Local Leaders Discuss Housing in Cap-to-Cap Trip

WASHINGTON -- Sacramento Mayor Darrell Steinberg describes the housing debacle plaguing the state right now as an existential crisis.

He made those remarks Tuesday in front of a crowd of city and business leaders from the Sacramento region who are in Washington, D.C. asking federal lawmakers for help on projects benefiting the area.

"We have an opportunity to connect the great Sacramento renaissance to everybody, including those who too often feel left out," Steinberg said.

It’s a problem many cities are grappling with. People with nowhere to go because they simply can’t afford to put a roof over their head.

"In the last five years we've had a 100 percent increase in home values in Sacramento. And all that's doing is pushing our lower income and our more vulnerable people further and further to the edge and further and further to being likely to not be able to afford an apartment, living in their car," Rancho Cordova City Councilman Donald Terry said.

It's a sad domino effect with life-altering consequences for families.

“After a few years, it's harder and harder to get them back into mainstream housing and to keep a job, keep your kids in school, to stay off of substances," Terry said.

Terry says that trend is not sustainable. “In housing units for low-income people, middle-income families, we're seeing some of the largest rent increases in the country," he said.

Many ask how the state got into this position and who, if anyone, is to blame.

Republican California Congressman Tom McClintock has strong answers to those questions.

"This is entirely the fault of local and state politicians who have imposed all of these costs on our housing supply and constricted that supply and it forced prices through the roof," McClintock said.

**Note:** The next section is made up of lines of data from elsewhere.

First-principles data

In3AlO6 (P-6m2), neutral O vacancy (next to 3 Al), 30-atom cell
functional: DFT (r2SCAN)
mean radial shift ⟨Δr⟩ of the defect's first neighbours (negative if inward): 0.251 Å
largest atomic shift in the host crystal: 0.251 Å

Ti3SiO8 (Cm), neutral Ti vacancy (4-fold site), 36-atom cell
functional: DFT (r2SCAN)
mean radial shift ⟨Δr⟩ of the defect's first neighbours (negative if inward): 0.085 Å
largest atomic shift in the host crystal: 0.353 Å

He also says federal regulation is a problem and is a common theme during meetings with Capitol-to-Capitol members who have stopped by his office, outlining the needs of the Sacramento region.

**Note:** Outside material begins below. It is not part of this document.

Formula, System, Method, Remark, Interatomic distance between the newly bonded Ge and Cl atoms in the product [Å], Interatomic distance between the newly bonded Ge and H atoms in the product [Å]
(2×1)-reconstructed Si0.5Ge0.5(100) surface with each dimer atom terminated by one chlorine atom, "etch step (*Ge)(*Si)GeCl2 + HCl(g) → (*Si)GeCl3 + *GeH (HCl breaking the Ge-Ge back bond; once the site has reacted with 1 Cl2), at the Ge that starts bonded to Cl at 2.18, Cl at 2.27, Si at 2.44 and Ge at 2.52 Å, whose 2.52 Å bond breaks, 1.22 nm² cell", r2SCAN+rVV10, includes the strain of a crowded layer; one random arrangement of the alloy, 2.16, 1.53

"The pitches that we are hearing right now are not so much over money but, 'Please get the federal government out of the way so that we can proceed with infrastructure projects we already have financed are ready to go,'" McClintock said.

McClintock is specifically calling out the Army Corps of Engineers.

"Its Sacramento office has been the biggest single impediment to economic development and infrastructure construction that I know of in our region," he said.

McClintock says the Trump administration is on the right path when it comes to deregulation. Steinberg also alluded to making an announcement on a housing plan in the coming weeks.